_PASSAGE FOR REVIEW_:
┌────────

Your goal is not entirely clear and more context would help avoid an xy problem. You're asking about your attempted solution, but it may not be the optimal approach to solve your underlying problem, presumably scraping some data. But based on the discussion, I have a few remarks and can try to point you to a more workable approach:
exposeFunction
can't work with DOM nodes. DOM nodes aren't serializable, so they deserialize to empty objects by the time you try to work with them in Node. 99.9% of the time, you don't need this function. If you do want to use it to pass data to Node, process the data in the browser so it's serializable.
- Puppeteer already provides convenient wrappers on top of
MutationObserver
such as waitForFunction
and waitForSelector
, so 99.9% of the time use the Puppeteer library instead of installing your own low-level observer. Even when you really need to roll your own listener, you can often get by with a requestAnimationFrame
or setTimeout
as a polling loop, which is syntactically simpler, assuming performance isn't critical (you can start with a RAF, then upgrade to an observer once you have the basics working).
- Try to avoid element handles unless you have no other choice or really need trusted events. They're awkward to code with if you need to do anything other than click or type, and can cause race conditions.
$$eval
and $eval
are much more direct ways to extract data.
Now, YouTube is notoriously annoying to scrape and there are thousands of comments on the sample page you've shown. I suggest avoiding their DOM whenever possible, and in this case, it appears to be possible. You can monitor the network requests and capture the JSON payloads that are returned as you scroll down the page. I remove the DOM nodes as I scroll to avoid performance degradation as the comment list gets long.

└────────

_PROBLEM REQUIREMENTS_:
In the forum answer about Puppeteer, why can't exposeFunction work with DOM nodes?

_DATA SHOWN_:
┌────────

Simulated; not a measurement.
{"material": "amorphous Dy₀.₉Si₀.₁O₁.₅₅ on SiGe", "family": "amorphous insulators on silicon, germanium and other cubic channels", "design": {"channel": "SiGe", "host": "Dy", "guest": "Si", "share": 0.1, "nitrogen": 0}, "what": "one cell of amorphous Dy₀.₉Si₀.₁O₁.₅₅", "formula": "Dy36O62Si4", "method": "Quenched from the melt with the learned potential PET-MAD, which also gave the vibrations, and relaxed with its cell in r²SCAN (our DFT code). The gap with vibrations is from one snapshot, so its difference from the gap at rest is noisy. A gap is at Γ. It passes over one filled level for every 20 anions, and up to as many empty ones that are spread over fewer than ten atoms. The optical permittivity is from r²SCAN in VASP.", "check_against_measurements": {"summary": "This method failed its check, against internal photoemission from one group on 12 channels and photoemission from seven groups on silicon. Between channels, a change in the insulator's conduction edge over the channel's valence edge was 0.68 eV off (root mean square), where 0.5 was allowed and predicting no change gives 0.70. A change of insulator was 0.69 eV off for electrons, against 0.64, and 0.87 for holes, against 0.92. Without silica, both were about twice as far off as predicting no change. Against internal photoemission, the conduction edges of insulators other than silica lay 0.5 eV too low on silicon, on average, and 0.5 eV too high on germanium. Barriers for holes were 0.7 eV too high on average, and Al₂O₃'s and HfO₂'s on silicon 0.9 to 2.3 eV too high. Nine of the alloy channels weren't compared, SiGe among them. The channel's gap, which the barrier for electrons subtracts, is unchecked, as are the density, the permittivity and the bonds.", "properties": {}}, "known_limit": "Where our DFT code holds a lanthanide's 4f shell in the core, it uses pslibrary's PAW files with an added f projector. That projector was set by agreement with VASP, so a repeat in VASP isn't wholly independent.", "caveats": ["The learned potential treated Dy as Y. DFT has Dy with its 4f shell in the core, so the edges leave out any 4f levels.", "By our own rule, a cell is partly crystallised if its cations' strongest Bragg peak is over half a perfect crystal's. Glassy ones have 0.15 to 0.4 of it, and some lie between.", "The hybrid's gaps of these glasses can miss those of real films by about 2 eV either way. Silica's is 9.9 eV against a measured 8.9 (Afanas'ev and Stesmans, 2000)."], "quench_ps": 13.8, "partly_crystallised": false, "density_g_cm3": 7.762, "optical_permittivity_zz": 3.675, "gap_ev": {"r2scan": 3.824, "hse06": 4.842, "dielectric_dependent_pbe0": 5.772, "dielectric_dependent_pbe0_with_vibrations": 5.728}, "cations": {"Dy": {"anions_around": 6.528, "median_bond_angstrom": 2.3}, "Si": {"anions_around": 4.0, "median_bond_angstrom": 1.637}}, "largest_force_left_ev_angstrom": 0.021, "structure_from_learned_potential": {"lattice_angstrom": [[11.565, 0.0, 0.0], [0.0, 11.565, 0.0], [0.0, 0.0, 11.565]], "sites_fractional": [["O", 0.7193, 0.7263, 0.1177], ["Dy", 0.6603, 0.7148, 0.8993], ["Dy", 0.4292, 0.7861, 0.7006], ["O", 0.2182, 0.8386, 0.7435], ["Dy", 0.4315, 0.7247, 0.0617], ["O", 0.9468, 0.5229, 0.0992], ["O", 0.5919, 0.8684, 0.6328], ["Dy", 0.0128, 0.9298, 0.2683], ["O", 0.282, 0.8427, 0.0677], ["O", 0.7386, 0.2478, 0.2798], ["Dy", 0.2418, 0.0308, 0.7339], ["O", 0.5209, 0.3888, 0.9023], ["O", 0.0353, 0.7555, 0.1994], ["O", 0.1827, 0.3535, 0.5569], ["Dy", 0.1319, 0.4624, 0.7301], ["Dy", 0.1636, 0.7581, 0.5732], ["O", 0.0019, 0.834, 0.4443], ["O", 0.7942, 0.6751, 0.6268], ["Dy", 0.596, 0.2033, 0.151], ["O", 0.6577, 0.0909, 0.7624], ["O", 0.3981, 0.7087, 0.8814], ["Dy", 0.0787, 0.2076, 0.9076], ["O", 0.2017, 0.6478, 0.4065], ["Si", 0.9953, 0.9515, 0.5203], ["O", 0.7611, 0.5257, 0.3196], ["O", 0.3276, 0.6168, 0.6415], ["O", 0.5947, 0.0435, 0.2511], ["O", 0.9707, 0.0609, 0.4338], ["O", 0.0694, 0.0749, 0.1383], ["O", 0.1004, 0.1646, 0.726], ["Dy", 0.6043, 0.2856, 0.7428], ["Dy", 0.4068, 0.5294, 0.7949], ["Dy", 0.5345, 0.0315, 0.9044], ["O", 0.4753, 0.9858, 0.4299], ["O", 0.8576, 0.1914, 0.6209], ["O", 0.2754, 0.6025, 0.103], ["O", 0.7872, 0.8474, 0.8437], ["Dy", 0.21, 0.7343, 0.2332], ["O", 0.5579, 0.8603, 0.9988], ["Dy", 0.3586, 0.2597, 0.9289], ["Si", 0.5702, 0.4345, 0.0269], ["O", 0.6962, 0.3779, 0.0558], ["O", 0.5889, 0.6575, 0.4726], ["O", 0.3381, 0.8204, 0.5206], ["O", 0.4568, 0.1821, 0.7915], ["Dy", 0.1185, 0.2481, 0.2165], ["Dy", 0.9077, 0.7084, 0.0732], ["O", 0.2149, 0.5547, 0.8782], ["Dy", 0.8596, 0.4278, 0.9521], ["Dy", 0.8618, 0.3949, 0.2442], ["Dy", 0.0493, 0.2166, 0.5561], ["O", 0.8646, 0.9336, 0.1522], ["Dy", 0.3949, 0.6393, 0.4621], ["Dy", 0.6825, 0.9112, 0.1359], ["O", 0.5092, 0.429, 0.6568], ["Dy", 0.263, 0.0302, 0.1117], ["O", 0.0075, 0.3287, 0.3639], ["O", 0.4414, 0.1254, 0.0481], ["Dy", 0.658, 0.5492, 0.6059], ["Dy", 0.3614, 0.4741, 0.2247], ["O", 0.0208, 0.7387, 0.9285], ["O", 0.2626, 0.1438, 0.2816], ["O", 0.443, 0.6498, 0.261], ["O", 0.9471, 0.2858, 0.097], ["Dy", 0.8267, 0.0209, 0.7723], ["Dy", 0.7294, 0.8188, 0.533], ["O", 0.3521, 0.4503, 0.4137], ["O", 0.7484, 0.3768, 0.5776], ["Dy", 0.5182, 0.046, 0.6194], ["O", 0.0636, 0.6337, 0.6738], ["Dy", 0.9153, 0.7122, 0.7683], ["Dy", 0.2903, 0.0077, 0.425], ["Si", 0.5988, 0.9741, 0.3711], ["Dy", 0.2049, 0.7436, 0.9025], ["Dy", 0.3692, 0.315, 0.5848], ["Dy", 0.1459, 0.4659, 0.4147], ["O", 0.9246, 0.1018, 0.9057], ["O", 0.2035, 0.3019, 0.0404], ["O", 0.6519, 0.8467, 0.3336], ["O", 0.6916, 0.021, 0.467], ["Dy", 0.8793, 0.1102, 0.08], ["O", 0.6898, 0.0863, 0.0368], ["O", 0.1291, 0.9735, 0.5645], ["Dy", 0.6416, 0.6513, 0.2811], ["O", 0.5569, 0.5728, 0.0329], ["O", 0.7905, 0.3391, 0.7922], ["O", 0.3294, 0.1197, 0.5796], ["O", 0.2058, 0.915, 0.2819], ["Dy", 0.1323, 0.4813, 0.0365], ["O", 0.4842, 0.3694, 0.1222], ["O", 0.0336, 0.3963, 0.8838], ["O", 0.3008, 0.3651, 0.7666], ["O", 0.2349, 0.0948, 0.9203], ["Si", 0.8482, 0.3282, 0.6646], ["O", 0.973, 0.3806, 0.6414], ["O", 0.1787, 0.4333, 0.2335], ["Dy", 0.7276, 0.2099, 0.4654], ["O", 0.5707, 0.6401, 0.7512], ["O", 0.5643, 0.2208, 0.5571], ["O", 0.4227, 0.9602, 0.7678], ["O", 0.9004, 0.9237, 0.6221], ["O", 0.8154, 0.6034, 0.8959]]}, "structure_after_r2scan": {"lattice_angstrom": [[11.669, 0.192, 0.118], [0.192, 11.541, 0.095], [0.118, 0.095, 11.052]], "sites_fractional": [["O", 0.7173, 0.7216, 0.1224], ["Dy", 0.6689, 0.7206, 0.8677], ["Dy", 0.4431, 0.7838, 0.6879], ["O", 0.1651, 0.8451, 0.7515], ["Dy", 0.4396, 0.7284, 0.056], ["O", 0.9217, 0.5291, 0.1177], ["O", 0.6152, 0.8656, 0.6856], ["Dy", 0.0153, 0.9354, 0.2594], ["O", 0.2894, 0.8494, 0.0632], ["O", 0.7508, 0.2277, 0.2674], ["Dy", 0.2336, 0.0336, 0.7396], ["O", 0.5265, 0.379, 0.8966], ["O", 0.0408, 0.7598, 0.1882], ["O", 0.1874, 0.3664, 0.5346], ["Dy", 0.1417, 0.4425, 0.7325], ["Dy", 0.1706, 0.7486, 0.5766], ["O", 0.034, 0.8411, 0.4505], ["O", 0.7974, 0.6671, 0.633], ["Dy", 0.5887, 0.2052, 0.1501], ["O", 0.6633, 0.0902, 0.7596], ["O", 0.3966, 0.7123, 0.8695], ["Dy", 0.0738, 0.2145, 0.9311], ["O", 0.2128, 0.634, 0.4055], ["Si", 0.9889, 0.9575, 0.5205], ["O", 0.7363, 0.5186, 0.3635], ["O", 0.3263, 0.6271, 0.6442], ["O", 0.5925, 0.0423, 0.2497], ["O", 0.9333, 0.0474, 0.4191], ["O", 0.0669, 0.0883, 0.1361], ["O", 0.1221, 0.2069, 0.7386], ["Dy", 0.6113, 0.2841, 0.7327], ["Dy", 0.4153, 0.5284, 0.79], ["Dy", 0.5302, 0.0314, 0.9009], ["O", 0.4735, 0.9744, 0.4365], ["O", 0.8818, 0.1789, 0.6299], ["O", 0.2696, 0.6136, 0.0966], ["O", 0.8239, 0.8377, 0.8697], ["Dy", 0.2139, 0.7397, 0.2366], ["O", 0.5656, 0.8568, 0.9866], ["Dy", 0.355, 0.2651, 0.9234], ["Si", 0.5669, 0.4353, 0.0231], ["O", 0.691, 0.3806, 0.0663], ["O", 0.5801, 0.6804, 0.4843], ["O", 0.3285, 0.8287, 0.5223], ["O", 0.4612, 0.1787, 0.783], ["Dy", 0.1108, 0.2637, 0.2267], ["Dy", 0.902, 0.7164, 0.0654], ["O", 0.2273, 0.5445, 0.8739], ["Dy", 0.8546, 0.432, 0.9556], ["Dy", 0.8439, 0.3985, 0.2526], ["Dy", 0.0688, 0.2188, 0.5562], ["O", 0.8651, 0.9345, 0.145], ["Dy", 0.3982, 0.6181, 0.4628], ["Dy", 0.6863, 0.9094, 0.1282], ["O", 0.5177, 0.4318, 0.6374], ["Dy", 0.2635, 0.038, 0.1157], ["O", 0.9838, 0.3313, 0.3742], ["O", 0.4401, 0.1284, 0.0501], ["Dy", 0.6702, 0.537, 0.5796], ["Dy", 0.341, 0.4728, 0.2256], ["O", 0.0369, 0.6749, 0.9323], ["O", 0.252, 0.1515, 0.292], ["O", 0.4413, 0.6489, 0.2553], ["O", 0.9448, 0.2944, 0.1013], ["Dy", 0.8303, 0.0157, 0.7869], ["Dy", 0.7257, 0.8159, 0.5448], ["O", 0.3961, 0.4397, 0.4062], ["O", 0.7529, 0.3516, 0.5731], ["Dy", 0.5174, 0.0507, 0.6213], ["O", 0.0654, 0.6011, 0.6326], ["Dy", 0.9342, 0.6998, 0.7617], ["Dy", 0.2875, 0.0064, 0.4304], ["Si", 0.5961, 0.9683, 0.3724], ["Dy", 0.2108, 0.738, 0.9092], ["Dy", 0.3812, 0.315, 0.5651], ["Dy", 0.086, 0.4907, 0.4405], ["O", 0.9241, 0.11, 0.9129], ["O", 0.2033, 0.3165, 0.0503], ["O", 0.6545, 0.8437, 0.331], ["O", 0.683, 0.0079, 0.4774], ["Dy", 0.8658, 0.1238, 0.0957], ["O", 0.6859, 0.0891, 0.029], ["O", 0.1074, 0.0196, 0.5641], ["Dy", 0.6325, 0.6528, 0.2855], ["O", 0.5566, 0.5738, 0.0102], ["O", 0.794, 0.3338, 0.796], ["O", 0.3259, 0.1226, 0.5795], ["O", 0.2059, 0.9229, 0.2769], ["Dy", 0.1173, 0.5022, 0.039], ["O", 0.4754, 0.3761, 0.1203], ["O", 0.0305, 0.404, 0.8911], ["O", 0.3172, 0.366, 0.7508], ["O", 0.2365, 0.1038, 0.9255], ["Si", 0.8572, 0.317, 0.665], ["O", 0.973, 0.3817, 0.632], ["O", 0.1553, 0.45, 0.2502], ["Dy", 0.754, 0.1824, 0.4625], ["O", 0.5738, 0.6302, 0.7357], ["O", 0.5715, 0.2139, 0.5438], ["O", 0.4077, 0.9556, 0.7651], ["O", 0.8968, 0.9138, 0.6243], ["O", 0.8187, 0.6037, 0.8874]]}, "run_times": ["r²SCAN and HSE06 on the channel's crystal in our DFT code (8 atoms): 40 s on 16 vCPUs (AMD EPYC).", "melt, quench and vibrations of the glass with PET-MAD, 6 runs (102 atoms): 1,871 to 2,344 s each on 4 vCPUs (AMD EPYC, Intel Xeon).", "r²SCAN relaxation of the glass in our DFT code, 6 runs (102 atoms): 235 to 372 s each on 16 vCPUs (AMD EPYC, Intel Xeon).", "levels of the glass in our DFT code, once with HSE06 and twice with dielectric-dependent PBE0, 6 runs (102 atoms): 291 to 630 s each on 16 vCPUs (AMD EPYC, Intel Xeon).", "melt and quench of the insulator on the channel with PET-MAD, 10 runs (216 atoms): 834 to 1,366 s each on 16 vCPUs (AMD EPYC).", "r²SCAN relaxation of the stack in our DFT code, 10 runs (216 atoms): 158 to 418 s each on 16 vCPUs (AMD EPYC, Intel Xeon)."]}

└────────

_EXERCISE RESPONSE_:
DOM nodes aren't serializable, so they deserialize to empty objects by the time you try to work with them in Node.